For the second time this week, the Sixth Circuit reviewed a district court’s dismissal of an antitrust complaint for failure to state a claim upon which relief can be granted. As reported here, Judges Merritt, Clay and Griffin earlier this week upheld the dismissal of an antitrust complaint, even though the information necessary to establish Plaintiff’s claims was solely in the purview of the Defendants. In contrast, in Watson Carpet & Floor Covering, Inc. v. Mohawk Industries, Inc., Nos. 09-6140/09-6173 (6th Cir.
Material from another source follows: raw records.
Relaxed structures: Ga2O3

Films of Ga2O3 with (0001) faces were cut to different thicknesses. Each has the bulk's composition, and bare surfaces. The in-plane lattice was held at the bulk's, and all atoms relaxed.

The (0001) surface of Ga2O3 (R-3c), 4.5 Å film, relaxed in PBE (VASP):
10
Lattice="5.0658 0 0 -2.5329 4.3871 0 0 0 16.9287" pbc="T T F"
Ga 2.533 1.462 7.053
O -0.747 1.462 7.321
O 1.64 3.009 7.321
O -0.893 4.302 7.321
Ga 0 0 8.464
Ga 0 2.925 8.464
O 0.747 1.462 9.608
O -1.64 3.009 9.608
O 0.893 4.302 9.608
Ga 2.533 1.462 9.875

The (0001) surface of Ga2O3 (R-3c), 6.8 Å film, relaxed in PBE (VASP):
15
Lattice="5.0658 0 0 -2.5329 4.3871 0 0 0 19.2004" pbc="T T F"
O -0.736 1.408 7.32
Ga 2.533 1.462 7.337
O 1.681 3.046 7.32
O -0.945 4.32 7.32
Ga 0 2.925 8.221
Ga 0 0 8.534
O 0.802 1.535 9.6
O -1.605 2.925 9.6
O 0.802 4.314 9.6
Ga 2.533 1.462 10.666
Ga 0 2.925 10.98
Ga 0 0 11.864
O 1.797 0.054 11.88
O 4.121 1.529 11.88
O 1.681 2.804 11.88

The (0001) surface of Ga2O3 (R-3c), 9.1 Å film, relaxed in PBE (VASP):
20
Lattice="5.0658 0 0 -2.5329 4.3871 0 0 0 21.4722" pbc="T T F"
Ga 2.533 1.462 7.248
O -0.737 1.394 7.305
O 1.694 3.052 7.305
O -0.957 4.329 7.305
Ga 0 2.925 8.18
Ga 0 0 8.583
O 0.791 1.57 9.577
O -1.569 2.917 9.577
O 0.778 4.287 9.577
Ga 2.533 1.462 10.489
Ga 0 2.925 10.983
O 1.755 0.1 11.895
O 4.102 1.47 11.895
O 1.741 2.817 11.895
Ga 0 0 12.889
Ga 2.533 1.462 13.292
O 3.49 0.058 14.167
O 0.839 1.336 14.167
Ga 0 2.925 14.224
O 3.27 2.993 14.167

Relaxed surfaces of Zr5Sn3O (P63/mcm)

Miller indices refer to the conventional cell with roughly a = 8.4 Å, c = 5.8 Å. A slab's termination, or an adsorbate's site, needn't be the most stable one. Unless it was free, the lattice is the bulk crystal's, which may come from another functional.

A (0001) slab with Sn3Zr3O2 beyond the crystal's formula (O5Sn12Zr18), relaxed in r2SCAN+rVV10:
35
Lattice="8.4236 0 0 -4.2118 7.295 0 0 0 26.4642" pbc="T T F"
O 0 0 8.101
Sn 4.996 0 8.799
Sn 1.714 2.968 8.799
Sn -2.498 4.327 8.799
Zr 1.837 0 9.108
Zr -0.919 1.591 9.108
Zr 3.293 5.704 9.108
Zr 4.212 2.432 10.183
Zr 0 4.863 10.183
O 0 0 10.574
Sn 3.435 0 11.742
Sn -1.718 2.975 11.742
Sn 2.494 4.32 11.742
Zr 6.472 0 11.859
Zr 0.976 1.69 11.859
Zr -3.236 5.605 11.859
O 0 0 13.232
Zr 4.212 2.432 13.232
Zr 0 4.863 13.232
Zr 1.951 0 14.605
Zr -0.976 1.69 14.605
Zr 3.236 5.605 14.605
Sn 4.989 0 14.722
Sn 1.718 2.975 14.722
Sn -2.494 4.32 14.722
O 0 0 15.89
Zr 4.212 2.432 16.282
Zr 0 4.863 16.282
Zr 6.586 0 17.356
Zr 0.919 1.591 17.356
Zr -3.293 5.704 17.356
Sn 3.428 0 17.665
Sn -1.714 2.968 17.665
Sn 2.498 4.327 17.665
O 0 0 18.363

A (0001) slab with Sn3ZrO beyond the crystal's formula (O8Sn24Zr36), relaxed in r2SCAN+rVV10:
68
Lattice="8.4236 0 0 0 14.59 0 0 0 26.4642" pbc="T T F"
O 8.401 0 8.124
O 4.219 7.295 8.285
Sn 4.993 0 8.762
Sn 1.703 2.933 8.783
Sn 1.703 11.657 8.783
Sn 5.91 4.334 8.857
Sn 0.824 7.295 8.879
Sn 5.91 10.256 8.857
Zr 1.817 0 9.119
Zr 7.488 1.588 9.121
Zr 3.276 5.656 9.115
Zr 6.099 7.295 9.124
Zr 3.276 8.934 9.115
Zr 7.488 13.002 9.121
Zr 4.198 2.388 10.194
Zr 0.013 4.821 10.186
Zr 0.013 9.769 10.186
Zr 4.198 12.202 10.194
O 8.421 0 10.612
Sn 2.517 4.338 11.742
Sn 7.623 7.295 11.731
Sn 2.517 10.252 11.742
Sn 3.413 0 11.776
Sn 6.705 2.952 11.758
Zr 5.196 5.599 11.845
Zr 2.252 7.295 11.839
Zr 5.196 8.991 11.845
Sn 6.705 11.638 11.758
Zr 6.465 0 11.871
Zr 0.979 1.7 11.87
Zr 0.979 12.89 11.87
O 4.208 7.295 13.092
Zr 4.205 2.432 13.242
Zr 0.007 4.863 13.222
Zr 0.007 9.727 13.222
Zr 4.205 12.158 13.242
O 0.004 0 13.372
Zr 1.96 0 14.625
Zr 7.44 1.696 14.619
Zr 3.233 5.595 14.594
Zr 6.171 7.295 14.594
Zr 3.233 8.995 14.594
Zr 7.44 12.894 14.619
Sn 5.013 0 14.733
Sn 1.695 2.957 14.723
Sn 5.93 4.343 14.706
Sn 0.799 7.295 14.689
Sn 5.93 10.247 14.706
Sn 1.695 11.633 14.723
O 4.214 7.295 15.852
Zr 4.199 2.474 16.278
Zr 0.013 4.907 16.27
Zr 0.013 9.683 16.27
Zr 4.199 12.116 16.278
Zr 6.536 0 17.34
Zr 0.936 1.639 17.349
Zr 5.147 5.707 17.343
Zr 2.395 7.295 17.345
Zr 5.147 8.883 17.343
Zr 0.936 12.951 17.349
Sn 3.388 0 17.586
Sn 6.725 2.961 17.607
Sn 6.725 11.629 17.607
Sn 2.509 4.362 17.681
Sn 7.642 7.295 17.702
Sn 2.509 10.228 17.681
O 8.416 0 18.179
O 4.235 7.295 18.34

A (0001) slab with Sn3Zr3 beyond the crystal's formula (O4Sn15Zr23), relaxed in r2SCAN+rVV10:
42
Lattice="8.4236 0 0 -4.2118 7.295 0 0 0 29.3302" pbc="T T F"
O 0 0 8.283
Sn 3.381 0 8.854
Sn -1.69 2.928 8.854
Sn 2.521 4.367 8.854
Zr 6.54 0 9.119
Zr 0.942 1.632 9.119
Zr -3.27 5.664 9.119
Zr 4.212 2.432 10.202
Zr 0 4.863 10.202
Sn 5.036 0 11.767
Sn 1.694 2.934 11.767
Sn -2.518 4.361 11.767
Zr 1.958 0 11.859
Zr -0.979 1.696 11.859
Zr 3.233 5.599 11.859
O 0 0 13.188
Zr 4.212 2.432 13.218
Zr 0 4.863 13.218
Sn 3.403 0 14.665
Zr 6.483 0 14.665
Zr 0.97 1.681 14.665
Sn -1.701 2.947 14.665
Sn 2.51 4.348 14.665
Zr -3.241 5.614 14.665
O 0 0 16.143
Zr 4.212 2.432 16.112
Zr 0 4.863 16.112
Zr 1.958 0 17.471
Zr -0.979 1.696 17.471
Zr 3.233 5.599 17.471
Sn 5.036 0 17.563
Sn 1.694 2.934 17.563
Sn -2.518 4.361 17.563
Zr 4.212 2.432 19.129
Zr 0 4.863 19.129
Zr 6.54 0 20.212
Zr 0.942 1.632 20.212
Zr -3.27 5.664 20.212
Sn 3.381 0 20.476
Sn -1.69 2.928 20.476
Sn 2.521 4.367 20.476
O 0 0 21.047

Relaxed surfaces of GaTa4Ir5 (P2/m)

Miller indices refer to the conventional cell with roughly a = 4.8 Å, b = 2.9 Å, c = 22.7 Å, beta = 95.2°. A slab's termination, or an adsorbate's site, needn't be the most stable one. Unless it was free, the lattice is the bulk crystal's, which may come from another functional.

A (001) slab (2 Ga, 10 Ir and 8 Ta atoms), relaxed in RPBE:
20
Lattice="2.8957 0 0 0 4.8324 0 0 0 35.8248" pbc="T T F"
Ga 0 2.561 7.428
Ir 1.448 0.202 7.514
Ta 0 4.661 9.661
Ir 1.448 2.279 9.861
Ir 1.448 4.145 12.039
Ta 0 1.726 12.141
Ir 1.448 1.103 14.409
Ta 0 3.57 14.456
Ta 0 1.747 16.723
Ir 1.448 4.179 16.765
Ta 0 0.118 19.102
Ir 1.448 2.518 19.06
Ir 1.448 0.762 21.416
Ta 0 3.126 21.369
Ta 0 0.138 23.684
Ir 1.448 2.551 23.786
Ir 1.448 4.418 25.963
Ta 0 2.036 26.164
Ir 1.448 1.663 28.311
Ga 0 4.136 28.397

A (001) slab with H added as an adsorbate (4 Ga, 1 H, 20 Ir and 16 Ta atoms), relaxed in RPBE with the first 32 atoms held:
41
Lattice="2.8957 4.8324 0 -2.8957 4.8324 0 0 0 35.8248" pbc="T T F"
Ga 0 2.561 6.178
Ga 0 7.393 6.178
Ir -1.448 5.034 6.264
Ir 1.448 5.034 6.264
Ta 0 4.661 8.411
Ta 0 9.493 8.411
Ir -1.448 7.111 8.611
Ir 1.448 7.111 8.611
Ir -1.448 4.145 10.789
Ir 1.448 4.145 10.789
Ta 0 1.726 10.891
Ta 0 6.559 10.891
Ta 0 3.57 13.206
Ir -1.448 5.935 13.159
Ir 1.448 5.935 13.159
Ta 0 8.403 13.206
Ta 0 1.747 15.473
Ir -1.448 4.179 15.515
Ir 1.448 4.179 15.515
Ta 0 6.579 15.473
Ir -1.448 2.518 17.81
Ir 1.448 2.518 17.81
Ta 0 0.118 17.852
Ta 0 4.95 17.852
Ta 0 3.126 20.119
Ta 0 7.959 20.119
Ir -1.448 5.594 20.166
Ir 1.448 5.594 20.166
Ta 0 0.138 22.434
Ta 0 4.97 22.434
Ir -1.448 2.551 22.536
Ir 1.448 2.551 22.536
Ir -1.448 4.496 24.686
Ir 1.448 4.42 24.766
Ta -0.011 2.068 24.908
Ta 0.011 6.9 24.908
Ga -0.024 4.101 27.106
Ir -1.448 6.245 27.114
Ir 1.448 6.598 27.059
Ga 0.024 8.933 27.106
H -1.448 6.817 28.631

Relaxed structures: NiSi2

The crystal structure of NiSi2 was changed from fluorite to MoSi2 type or AlB2 type. The composition was held, and the atoms and the lattice relaxed within each structure's symmetry.

NiSi2 (I4/mmm), unstable to distortion according to a learned potential, relaxed in PBEsol:
{"group": "I4/mmm", "cell": {"a": 3.275, "c": 6.963}, "sites": [["Ni", "2a", 0, 0, 0], ["Si", "4e", 0, 0, 0.3321]]}

Relaxed crystal structures

PtSi2 (Fm-3m), relaxed in PBEsol:
{"group": "Fm-3m", "cell": {"a": 5.759}, "sites": [["Pt", "4a", 0, 0, 0], ["Si", "8c", 0.25, 0.25, 0.25]]}

RhPt2Si6 (Immm), relaxed in r2SCAN:
{"group": "Immm", "cell": {"a": 4.035, "b": 12.127, "c": 5.735}, "sites": [["Rh", "2a", 0, 0, 0], ["Pt", "4g", 0, 0.3331, 0], ["Si", "4j", 0.5, 0, 0.2426], ["Si", "8l", 0, 0.1635, 0.246]]}

Pt3AlSi5 (Imm2), relaxed in r2SCAN:
{"group": "Imm2", "cell": {"a": 4.08, "b": 12.297, "c": 5.739}, "sites": [["Pt", "2a", 0, 0, 0], ["Pt", "4d", 0, 0.33, 0.0159], ["Al", "2b", 0, 0.5, 0.7607], ["Si", "2b", 0, 0.5, 0.2553], ["Si", "4d", 0, 0.162, 0.2629], ["Si", "4d", 0, 0.1676, 0.7623]]}

Pt5Ga2Si8 (I4/m), relaxed in r2SCAN:
{"group": "I4/m", "cell": {"a": 9.137, "c": 5.793}, "sites": [["Pt", "2a", 0, 0, 0], ["Pt", "8h", 0.21, 0.3919, 0], ["Ga", "4d", 0, 0.5, 0.25], ["Si", "16i", 0.0951, 0.2022, 0.2488]]}

Pt3GaSi4 (P63/mmc), relaxed in r2SCAN:
{"group": "P6_3/mmc", "cell": {"a": 3.961, "c": 19.032}, "sites": [["Pt", "2a", 0, 0, 0], ["Pt", "4f", "1/3", "2/3", 0.1765], ["Ga", "2d", "1/3", "2/3", 0.75], ["Si", "4f", "1/3", "2/3", 0.0503], ["Si", "4e", 0, 0, 0.1327]]}

LiPt3Si6 (Immm), relaxed in r2SCAN:
{"group": "Immm", "cell": {"a": 4.136, "b": 12.373, "c": 5.895}, "sites": [["Li", "2c", 0.5, 0.5, 0], ["Pt", "2a", 0, 0, 0], ["Pt", "4g", 0, 0.3366, 0], ["Si", "4j", 0.5, 0, 0.2347], ["Si", "8l", 0, 0.1717, 0.2432]]}

LiPt3AlSi5 (Imm2), relaxed in r2SCAN:
{"group": "Imm2", "cell": {"a": 4.138, "b": 12.303, "c": 5.894}, "sites": [["Li", "2a", 0, 0, 0.51], ["Pt", "2a", 0, 0, -0.0117], ["Pt", "4d", 0, 0.3344, 0.0046], ["Al", "2b", 0, 0.5, 0.7307], ["Si", "2b", 0, 0.5, 0.2596], ["Si", "4d", 0, 0.1663, 0.2456], ["Si", "4d", 0, 0.1732, 0.7565]]}

Pt3GaSi5 (P-1), relaxed in r2SCAN:
{"group": "P-1", "cell": {"a": 7.08, "b": 7.071, "c": 7.083, "alpha": 99.67, "beta": 99.52, "gamma": 119.99}, "sites": [["Pt", "2i", 0.0905, 0.4125, 0.2365], ["Pt", "2i", 0.252, 0.2403, 0.7505], ["Pt", "2i", 0.4083, 0.073, 0.2482], ["Ga", "2i", 0.204, 0.5403, 0.6225], ["Si", "2i", 0.0361, 0.7053, 0.1301], ["Si", "2i", 0.1259, 0.1266, 0.3752], ["Si", "2i", 0.2904, 0.9519, 0.8759], ["Si", "2i", 0.3823, 0.3729, 0.1238], ["Si", "2i", 0.4565, 0.7904, 0.3767]]}

Pt3GaSi5 (Pmn21), relaxed in r2SCAN:
{"group": "Pmn2_1", "cell": {"a": 8.428, "b": 5.755, "c": 6.019}, "sites": [["Pt", "2a", 0, 0.7424, 0], ["Pt", "4b", 0.3288, 0.7435, 0.0179], ["Ga", "2a", 0, 0.9102, 0.3968], ["Si", "4b", 0.3332, 0.9179, 0.3942], ["Si", "2a", 0, 0.5719, 0.6301], ["Si", "4b", 0.3344, 0.589, 0.635]]}

Relaxed structures: YScPd2Ga2

Films of YScPd2Ga2 with (11-20) faces were cut to different thicknesses. Each has the bulk's composition, and bare surfaces. The in-plane lattice was held at the bulk's, and all atoms relaxed.

YScPd2Ga2 (P-3m1), relaxed in PBEsol (Quantum ESPRESSO):
{"group": "P-3m1", "cell": {"a": 4.392, "c": 6.492}, "sites": [["Ga", "2d", "1/3", "2/3", 0.7198], ["Pd", "2d", "1/3", "2/3", 0.2806], ["Sc", "1b", 0, 0, 0.5], ["Y", "1a", 0, 0, 0]]}

The (11-20) surface of YScPd2Ga2 (P-3m1), 4.4 Å film, relaxed in r2SCAN (VASP):
12
Lattice="6.6251 0 0 0 7.6473 0 0 0 15.1965" pbc="T T F"
Ga 1.918 1.385 6.284
Ga 4.707 6.262 6.284
Pd 4.591 1.185 6.515
Pd 2.034 6.463 6.515
Sc 3.313 3.824 6.72
Y 0 3.824 6.906
Y 0 0 8.29
Sc 3.313 0 8.477
Pd 2.034 2.639 8.682
Pd 4.591 5.008 8.682
Ga 4.707 2.438 8.912
Ga 1.918 5.209 8.912

The (11-20) surface of YScPd2Ga2 (P-3m1), 4.4 Å film, relaxed in PBEsol (Quantum ESPRESSO):
12
Lattice="6.4921 0 0 0 7.6071 0 0 0 15.1965" pbc="T T F"
Ga 1.876 1.345 6.264
Ga 4.616 6.263 6.264
Pd 4.564 1.229 6.539
Pd 1.928 6.378 6.539
Sc 3.246 3.804 6.755
Y 0 3.804 6.887
Y 0 0 8.309
Sc 3.246 0 8.442
Pd 1.928 2.575 8.658
Pd 4.564 5.032 8.658
Ga 4.616 2.459 8.933
Ga 1.876 5.148 8.933

The (11-20) surface of YScPd2Ga2 (P-3m1), 6.6 Å film, relaxed in r2SCAN (VASP):
18
Lattice="6.6251 0 0 0 7.6473 0 0 0 17.3931" pbc="T T F"
Ga 1.97 1.344 6.417
Y 0 3.824 6.409
Ga 4.655 6.304 6.417
Pd 4.584 1.214 6.625
Pd 2.041 6.433 6.625
Sc 3.313 3.824 6.96
Y 0 0 8.697
Sc 3.313 0 8.697
Ga 5.193 2.523 8.697
Pd 1.433 2.564 8.697
Ga 1.432 5.125 8.697
Pd 5.192 5.084 8.697
Sc 3.313 3.824 10.433
Pd 4.584 1.214 10.768
Pd 2.041 6.433 10.768
Ga 1.97 1.344 10.976
Y 0 3.824 10.984
Ga 4.655 6.304 10.976

The (11-20) surface of YScPd2Ga2 (P-3m1), 6.6 Å film, relaxed in PBEsol (Quantum ESPRESSO):
18
Lattice="6.4921 0 0 0 7.6071 0 0 0 17.3931" pbc="T T F"
Ga 1.917 1.32 6.408
Y 0 3.804 6.405
Ga 4.575 6.287 6.408
Pd 4.52 1.222 6.625
Pd 1.972 6.385 6.625
Sc 3.246 3.804 6.973
Y 0 0 8.697
Sc 3.246 0 8.697
Pd 1.433 2.539 8.697
Ga 5.103 2.512 8.697
Ga 1.389 5.095 8.697
Pd 5.059 5.068 8.697
Sc 3.246 3.804 10.42
Pd 4.52 1.222 10.768
Pd 1.972 6.385 10.768
Ga 1.917 1.32 10.985
Y 0 3.804 10.988
Ga 4.575 6.287 10.985

The (11-20) surface of YScPd2Ga2 (P-3m1), 8.8 Å film, relaxed in r2SCAN (VASP):
24
Lattice="6.6251 0 0 0 7.6473 0 0 0 19.5896" pbc="T T F"
Ga 1.925 1.336 6.35
Ga 4.7 6.312 6.35
Pd 4.582 1.19 6.606
Sc 3.313 3.824 6.559
Pd 2.043 6.457 6.606
Y 0 3.824 6.721
Y 0 0 8.638
Sc 3.313 0 8.674
Pd 1.876 2.542 8.709
Ga 4.76 2.562 8.71
Ga 1.865 5.085 8.71
Pd 4.749 5.106 8.709
Ga 1.865 1.261 10.879
Pd 4.749 1.282 10.88
Sc 3.313 3.824 10.916
Pd 1.876 6.365 10.88
Ga 4.76 6.386 10.879
Y 0 3.824 10.952
Y 0 0 12.869
Sc 3.313 0 13.031
Pd 2.043 2.633 12.984
Pd 4.582 5.014 12.984
Ga 4.7 2.488 13.239
Ga 1.925 5.159 13.239

The (11-20) surface of YScPd2Ga2 (P-3m1), 8.8 Å film, relaxed in PBEsol (Quantum ESPRESSO):
24
Lattice="6.4921 0 0 0 7.6071 0 0 0 19.5896" pbc="T T F"
Ga 1.883 1.306 6.348
Ga 4.609 6.301 6.348
Pd 4.533 1.21 6.62
Sc 3.246 3.804 6.606
Pd 1.959 6.397 6.62
Y 0 3.804 6.715
Y 0 0 8.626
Sc 3.246 0 8.669
Pd 1.818 2.526 8.695
Ga 4.691 2.549 8.735
Ga 1.801 5.058 8.735
Pd 4.674 5.081 8.695
Ga 1.801 1.254 10.854
Pd 4.674 1.278 10.895
Sc 3.246 3.804 10.921
Pd 1.818 6.329 10.895
Ga 4.691 6.353 10.854
Y 0 3.804 10.963
Y 0 0 12.875
Sc 3.246 0 12.984
Pd 1.959 2.593 12.969
Pd 4.533 5.014 12.969
Ga 4.609 2.498 13.241
Ga 1.883 5.109 13.241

June 22, 2011) (PDF), Judges Siler, Moore and Griffin reversed the district court’s dismissal for failure to state a claim under Twombly of a complaint alleging a conspiracy to restrain trade in violation of the Sherman Act.
The Panel in Watson focused primarily on the fact that, even though Defendants offered alternative reasons for their refusal to sell to Plaintiff, the alleged agreement to drive Plaintiff out-of-business plausibly explained the complained-of-actions; it did not have to be the probable or exclusive explanation. Remarkably – and notably absent from the Complaint discussed in our previous post – Plaintiff Watson alleged specific facts surrounding the agreement among Defendants to drive it out of business, including who made the agreement, when it was made, and the specifics as to how it was carried out. Though the basis for how Plaintiff was able to learn the facts to support its Complaint (which would presumably be solely within the purview of Defendants) was not specifically addressed in the opinion, the factual history suggests that Plaintiff may have learned the specifics in discovery in a related litigation involving a conspiracy among the same parties. That related litigation predated Twombly, and thus would not have been subject to the same strict pleading standards. Fortunately for the Plaintiff, it may have provided the factual basis for Plaintiff to survive a motion to dismiss.
It remains to be seen, however, how other plaintiffs, with similar claims based upon conduct within the exclusive purview of the defendants, and without the benefit of discovery, will be able to survive in a post-Twombly world. The Sixth Circuit is clearly grappling with that question, but it looks like it is being sorted out on a case-by-case basis.